**EXERCISE DETAILS:** Only the lines from the start of the entries up to and including the line with "Simulation summary" should be written out, exactly as they stand.

**Stored data entries:**
______________________________

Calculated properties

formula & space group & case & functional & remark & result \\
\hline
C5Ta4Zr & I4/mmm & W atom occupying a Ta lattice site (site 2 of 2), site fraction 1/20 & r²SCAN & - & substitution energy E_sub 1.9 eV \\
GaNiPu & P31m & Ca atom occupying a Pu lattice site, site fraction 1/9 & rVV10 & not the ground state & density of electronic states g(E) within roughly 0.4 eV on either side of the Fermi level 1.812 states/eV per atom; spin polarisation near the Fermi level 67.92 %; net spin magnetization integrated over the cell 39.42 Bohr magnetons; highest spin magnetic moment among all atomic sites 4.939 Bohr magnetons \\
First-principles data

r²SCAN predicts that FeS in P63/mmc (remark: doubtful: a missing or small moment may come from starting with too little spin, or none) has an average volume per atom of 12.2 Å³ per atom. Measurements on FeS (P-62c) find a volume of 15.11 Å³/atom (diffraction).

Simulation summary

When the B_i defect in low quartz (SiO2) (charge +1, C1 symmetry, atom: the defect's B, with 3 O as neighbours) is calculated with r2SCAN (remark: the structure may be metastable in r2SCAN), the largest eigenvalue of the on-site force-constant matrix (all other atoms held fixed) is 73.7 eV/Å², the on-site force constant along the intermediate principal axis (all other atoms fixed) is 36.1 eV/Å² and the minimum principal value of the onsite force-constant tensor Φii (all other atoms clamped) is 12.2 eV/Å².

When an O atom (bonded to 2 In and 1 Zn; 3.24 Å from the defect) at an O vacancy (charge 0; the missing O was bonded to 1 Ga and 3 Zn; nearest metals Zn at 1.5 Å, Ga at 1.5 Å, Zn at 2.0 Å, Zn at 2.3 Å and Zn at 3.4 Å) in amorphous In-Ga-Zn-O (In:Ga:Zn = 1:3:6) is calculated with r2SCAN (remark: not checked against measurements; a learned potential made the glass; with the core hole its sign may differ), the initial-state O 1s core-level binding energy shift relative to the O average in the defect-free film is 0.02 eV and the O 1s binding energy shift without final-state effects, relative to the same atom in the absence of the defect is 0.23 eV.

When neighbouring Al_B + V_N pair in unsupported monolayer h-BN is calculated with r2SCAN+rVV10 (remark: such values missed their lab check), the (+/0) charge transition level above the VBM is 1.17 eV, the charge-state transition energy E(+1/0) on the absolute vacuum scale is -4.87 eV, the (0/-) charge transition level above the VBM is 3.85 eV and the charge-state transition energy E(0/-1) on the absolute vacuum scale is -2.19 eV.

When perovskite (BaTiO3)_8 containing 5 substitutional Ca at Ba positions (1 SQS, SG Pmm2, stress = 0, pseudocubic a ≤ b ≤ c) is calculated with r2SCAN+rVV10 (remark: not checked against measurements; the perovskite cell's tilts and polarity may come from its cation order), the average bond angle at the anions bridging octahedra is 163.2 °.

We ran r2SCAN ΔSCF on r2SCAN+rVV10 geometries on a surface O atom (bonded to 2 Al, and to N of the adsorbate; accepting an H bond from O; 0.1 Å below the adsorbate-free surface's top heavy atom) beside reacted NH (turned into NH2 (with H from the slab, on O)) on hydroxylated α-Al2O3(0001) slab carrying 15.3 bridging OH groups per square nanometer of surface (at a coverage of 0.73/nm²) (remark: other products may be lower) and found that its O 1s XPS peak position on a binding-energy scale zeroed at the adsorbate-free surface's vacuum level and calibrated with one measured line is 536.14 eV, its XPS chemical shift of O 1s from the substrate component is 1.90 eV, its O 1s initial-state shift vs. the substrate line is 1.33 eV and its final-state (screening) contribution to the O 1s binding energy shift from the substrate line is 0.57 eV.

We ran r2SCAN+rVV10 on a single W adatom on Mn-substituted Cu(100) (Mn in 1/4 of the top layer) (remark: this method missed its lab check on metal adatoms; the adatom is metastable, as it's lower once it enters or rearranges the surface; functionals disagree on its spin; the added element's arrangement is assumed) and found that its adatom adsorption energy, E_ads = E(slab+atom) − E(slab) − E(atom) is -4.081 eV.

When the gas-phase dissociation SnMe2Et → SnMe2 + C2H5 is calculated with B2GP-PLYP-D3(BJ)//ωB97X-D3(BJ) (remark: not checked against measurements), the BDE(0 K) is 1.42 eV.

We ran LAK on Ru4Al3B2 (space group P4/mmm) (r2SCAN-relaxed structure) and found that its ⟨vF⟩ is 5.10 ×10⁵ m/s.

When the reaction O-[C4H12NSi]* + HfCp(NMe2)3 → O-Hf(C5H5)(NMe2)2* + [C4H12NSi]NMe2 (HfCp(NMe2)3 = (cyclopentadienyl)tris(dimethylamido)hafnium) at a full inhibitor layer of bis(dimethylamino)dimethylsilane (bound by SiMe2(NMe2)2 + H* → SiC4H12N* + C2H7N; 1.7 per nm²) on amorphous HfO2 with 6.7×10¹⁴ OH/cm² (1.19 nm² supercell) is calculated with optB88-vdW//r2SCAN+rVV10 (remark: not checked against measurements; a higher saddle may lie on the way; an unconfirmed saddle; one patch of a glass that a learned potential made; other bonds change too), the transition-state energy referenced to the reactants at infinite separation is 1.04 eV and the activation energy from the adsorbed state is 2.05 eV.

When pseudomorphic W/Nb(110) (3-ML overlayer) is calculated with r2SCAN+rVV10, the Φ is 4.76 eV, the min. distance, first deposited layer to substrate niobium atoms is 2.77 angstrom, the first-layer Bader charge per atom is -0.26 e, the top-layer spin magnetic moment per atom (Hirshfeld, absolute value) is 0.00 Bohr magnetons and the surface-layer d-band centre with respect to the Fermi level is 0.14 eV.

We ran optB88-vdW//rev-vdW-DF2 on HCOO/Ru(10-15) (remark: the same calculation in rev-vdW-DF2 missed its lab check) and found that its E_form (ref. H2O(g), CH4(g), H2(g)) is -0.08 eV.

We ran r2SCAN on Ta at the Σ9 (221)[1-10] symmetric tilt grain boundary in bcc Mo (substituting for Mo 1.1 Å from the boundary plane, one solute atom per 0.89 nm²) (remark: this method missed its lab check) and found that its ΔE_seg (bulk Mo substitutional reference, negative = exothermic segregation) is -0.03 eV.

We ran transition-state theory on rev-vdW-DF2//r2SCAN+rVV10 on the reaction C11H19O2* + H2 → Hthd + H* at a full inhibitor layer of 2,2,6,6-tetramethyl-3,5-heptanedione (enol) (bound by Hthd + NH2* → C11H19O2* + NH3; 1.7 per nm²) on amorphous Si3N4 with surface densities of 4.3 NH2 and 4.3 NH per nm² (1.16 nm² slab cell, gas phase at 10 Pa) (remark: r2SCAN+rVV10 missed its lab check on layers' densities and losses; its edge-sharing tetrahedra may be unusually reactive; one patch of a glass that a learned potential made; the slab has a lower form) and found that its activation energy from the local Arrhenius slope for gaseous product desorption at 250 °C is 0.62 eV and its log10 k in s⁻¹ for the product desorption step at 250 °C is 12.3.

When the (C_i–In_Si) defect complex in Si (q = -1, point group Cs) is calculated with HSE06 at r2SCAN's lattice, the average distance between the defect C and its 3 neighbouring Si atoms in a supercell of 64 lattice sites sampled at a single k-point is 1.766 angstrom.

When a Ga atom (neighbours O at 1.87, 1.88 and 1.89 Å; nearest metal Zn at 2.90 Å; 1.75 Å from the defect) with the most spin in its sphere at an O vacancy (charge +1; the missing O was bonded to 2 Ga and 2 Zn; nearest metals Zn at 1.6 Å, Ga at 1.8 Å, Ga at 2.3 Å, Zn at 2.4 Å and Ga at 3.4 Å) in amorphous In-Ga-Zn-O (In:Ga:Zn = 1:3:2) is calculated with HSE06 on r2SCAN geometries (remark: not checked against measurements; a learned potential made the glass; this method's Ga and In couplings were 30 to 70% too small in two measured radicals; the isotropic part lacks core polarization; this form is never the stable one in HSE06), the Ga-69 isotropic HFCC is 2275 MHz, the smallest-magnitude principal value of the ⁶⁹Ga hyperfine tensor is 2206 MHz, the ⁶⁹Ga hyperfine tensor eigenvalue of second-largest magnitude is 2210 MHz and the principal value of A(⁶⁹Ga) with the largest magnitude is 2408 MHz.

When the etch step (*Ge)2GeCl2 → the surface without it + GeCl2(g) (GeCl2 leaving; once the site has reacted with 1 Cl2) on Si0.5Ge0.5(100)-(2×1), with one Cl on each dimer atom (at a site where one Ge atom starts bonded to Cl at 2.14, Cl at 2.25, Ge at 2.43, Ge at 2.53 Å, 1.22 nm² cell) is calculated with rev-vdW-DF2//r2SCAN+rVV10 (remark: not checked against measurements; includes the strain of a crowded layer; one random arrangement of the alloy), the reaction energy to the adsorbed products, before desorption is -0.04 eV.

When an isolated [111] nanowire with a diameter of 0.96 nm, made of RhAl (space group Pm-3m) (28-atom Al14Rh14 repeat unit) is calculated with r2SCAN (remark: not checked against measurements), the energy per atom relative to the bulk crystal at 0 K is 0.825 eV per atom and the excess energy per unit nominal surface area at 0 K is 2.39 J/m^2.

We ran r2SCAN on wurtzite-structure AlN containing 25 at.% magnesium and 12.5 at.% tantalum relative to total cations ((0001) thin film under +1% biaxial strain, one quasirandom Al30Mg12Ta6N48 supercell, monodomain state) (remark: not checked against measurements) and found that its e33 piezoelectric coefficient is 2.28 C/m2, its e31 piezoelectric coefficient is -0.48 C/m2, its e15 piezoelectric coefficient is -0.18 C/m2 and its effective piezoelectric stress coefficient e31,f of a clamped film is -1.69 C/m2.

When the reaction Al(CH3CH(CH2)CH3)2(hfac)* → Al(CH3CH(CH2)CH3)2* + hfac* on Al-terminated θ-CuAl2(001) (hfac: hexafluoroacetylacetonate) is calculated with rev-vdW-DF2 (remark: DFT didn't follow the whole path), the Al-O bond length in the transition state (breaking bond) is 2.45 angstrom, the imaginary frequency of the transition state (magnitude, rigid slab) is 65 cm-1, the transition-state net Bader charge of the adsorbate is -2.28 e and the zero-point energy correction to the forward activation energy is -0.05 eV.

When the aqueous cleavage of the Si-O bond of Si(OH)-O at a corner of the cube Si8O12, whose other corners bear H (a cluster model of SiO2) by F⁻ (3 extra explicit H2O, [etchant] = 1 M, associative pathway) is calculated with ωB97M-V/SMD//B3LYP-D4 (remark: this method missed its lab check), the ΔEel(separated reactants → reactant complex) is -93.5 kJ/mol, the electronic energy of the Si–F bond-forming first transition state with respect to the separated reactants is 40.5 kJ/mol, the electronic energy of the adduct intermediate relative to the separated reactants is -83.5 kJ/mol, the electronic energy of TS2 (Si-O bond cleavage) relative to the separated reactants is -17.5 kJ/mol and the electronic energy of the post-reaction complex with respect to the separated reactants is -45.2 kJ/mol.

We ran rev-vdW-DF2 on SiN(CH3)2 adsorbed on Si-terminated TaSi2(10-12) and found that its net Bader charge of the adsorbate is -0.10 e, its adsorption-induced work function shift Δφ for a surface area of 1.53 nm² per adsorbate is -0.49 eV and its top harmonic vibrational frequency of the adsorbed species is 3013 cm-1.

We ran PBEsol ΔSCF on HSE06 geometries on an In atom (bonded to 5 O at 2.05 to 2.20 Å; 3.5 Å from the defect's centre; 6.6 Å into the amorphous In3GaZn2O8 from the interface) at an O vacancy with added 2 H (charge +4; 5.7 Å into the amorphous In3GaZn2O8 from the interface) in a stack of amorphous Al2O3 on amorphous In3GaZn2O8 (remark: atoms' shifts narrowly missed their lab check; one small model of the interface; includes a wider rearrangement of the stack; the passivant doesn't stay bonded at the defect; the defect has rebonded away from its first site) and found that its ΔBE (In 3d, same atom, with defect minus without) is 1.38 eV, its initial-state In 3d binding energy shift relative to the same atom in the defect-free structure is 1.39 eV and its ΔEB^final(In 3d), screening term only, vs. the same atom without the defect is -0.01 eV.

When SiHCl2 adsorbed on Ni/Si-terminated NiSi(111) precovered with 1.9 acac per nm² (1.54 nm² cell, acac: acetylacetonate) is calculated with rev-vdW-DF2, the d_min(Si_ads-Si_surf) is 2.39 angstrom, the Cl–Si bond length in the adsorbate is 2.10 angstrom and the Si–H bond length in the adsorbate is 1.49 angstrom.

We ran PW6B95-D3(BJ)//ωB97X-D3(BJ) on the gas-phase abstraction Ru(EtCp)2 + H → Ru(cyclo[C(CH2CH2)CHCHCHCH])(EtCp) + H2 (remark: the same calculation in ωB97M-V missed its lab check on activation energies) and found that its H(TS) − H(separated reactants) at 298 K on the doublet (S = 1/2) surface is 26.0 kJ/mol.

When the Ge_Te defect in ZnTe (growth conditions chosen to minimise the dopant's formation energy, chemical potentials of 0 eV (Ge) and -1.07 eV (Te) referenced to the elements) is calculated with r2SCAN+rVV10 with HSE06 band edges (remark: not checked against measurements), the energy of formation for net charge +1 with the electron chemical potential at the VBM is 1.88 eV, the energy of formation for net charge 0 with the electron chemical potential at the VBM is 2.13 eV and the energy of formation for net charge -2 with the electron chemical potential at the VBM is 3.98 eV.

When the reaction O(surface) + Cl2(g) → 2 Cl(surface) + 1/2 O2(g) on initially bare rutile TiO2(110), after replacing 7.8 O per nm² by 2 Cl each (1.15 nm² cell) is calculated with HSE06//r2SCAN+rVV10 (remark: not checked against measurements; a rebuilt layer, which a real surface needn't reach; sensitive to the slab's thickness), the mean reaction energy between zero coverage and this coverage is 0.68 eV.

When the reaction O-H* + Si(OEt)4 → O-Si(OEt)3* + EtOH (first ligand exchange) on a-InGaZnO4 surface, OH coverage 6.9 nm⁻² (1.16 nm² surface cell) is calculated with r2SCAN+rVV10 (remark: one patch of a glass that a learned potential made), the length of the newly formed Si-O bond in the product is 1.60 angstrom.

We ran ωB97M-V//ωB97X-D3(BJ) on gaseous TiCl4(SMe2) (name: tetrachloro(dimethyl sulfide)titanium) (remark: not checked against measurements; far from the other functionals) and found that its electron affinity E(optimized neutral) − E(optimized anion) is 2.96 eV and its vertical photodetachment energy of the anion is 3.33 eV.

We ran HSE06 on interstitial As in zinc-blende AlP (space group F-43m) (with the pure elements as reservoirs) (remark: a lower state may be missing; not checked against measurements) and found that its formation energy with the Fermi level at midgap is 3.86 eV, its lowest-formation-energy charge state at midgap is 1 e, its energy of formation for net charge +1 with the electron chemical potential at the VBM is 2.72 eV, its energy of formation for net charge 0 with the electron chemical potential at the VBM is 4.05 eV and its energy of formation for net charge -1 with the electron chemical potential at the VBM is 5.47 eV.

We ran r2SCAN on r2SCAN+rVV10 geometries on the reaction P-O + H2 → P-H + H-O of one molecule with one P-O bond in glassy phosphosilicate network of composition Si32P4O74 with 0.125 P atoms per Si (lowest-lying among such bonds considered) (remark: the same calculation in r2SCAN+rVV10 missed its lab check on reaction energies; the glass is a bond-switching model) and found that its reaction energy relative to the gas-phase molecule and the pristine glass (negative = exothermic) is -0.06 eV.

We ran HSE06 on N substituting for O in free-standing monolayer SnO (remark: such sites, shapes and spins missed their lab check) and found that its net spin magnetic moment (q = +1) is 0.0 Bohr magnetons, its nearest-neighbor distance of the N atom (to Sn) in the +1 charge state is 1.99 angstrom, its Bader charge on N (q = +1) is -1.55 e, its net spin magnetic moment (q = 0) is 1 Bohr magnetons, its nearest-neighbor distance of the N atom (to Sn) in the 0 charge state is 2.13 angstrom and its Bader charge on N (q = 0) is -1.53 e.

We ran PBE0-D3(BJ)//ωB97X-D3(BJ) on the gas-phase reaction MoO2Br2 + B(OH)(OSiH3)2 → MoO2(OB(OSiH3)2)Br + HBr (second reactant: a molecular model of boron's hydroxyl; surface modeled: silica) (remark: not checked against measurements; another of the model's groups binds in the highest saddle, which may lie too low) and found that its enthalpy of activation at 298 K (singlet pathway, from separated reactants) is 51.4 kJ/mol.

______________________________

**SOLVED PROBLEM:**
Calculated properties

formula & space group & case & functional & remark & result \\
\hline
C5Ta4Zr & I4/mmm & W atom occupying a Ta lattice site (site 2 of 2), site fraction 1/20 & r²SCAN & - & substitution energy E_sub 1.9 eV \\
GaNiPu & P31m & Ca atom occupying a Pu lattice site, site fraction 1/9 & rVV10 & not the ground state & density of electronic states g(E) within roughly 0.4 eV on either side of the Fermi level 1.812 states/eV per atom; spin polarisation near the Fermi level 67.92 %; net spin magnetization integrated over the cell 39.42 Bohr magnetons; highest spin magnetic moment among all atomic sites 4.939 Bohr magnetons \\
First-principles data

r²SCAN predicts that FeS in P63/mmc (remark: doubtful: a missing or small moment may come from starting with too little spin, or none) has an average volume per atom of 12.2 Å³ per atom. Measurements on FeS (P-62c) find a volume of 15.11 Å³/atom (diffraction).

Simulation summary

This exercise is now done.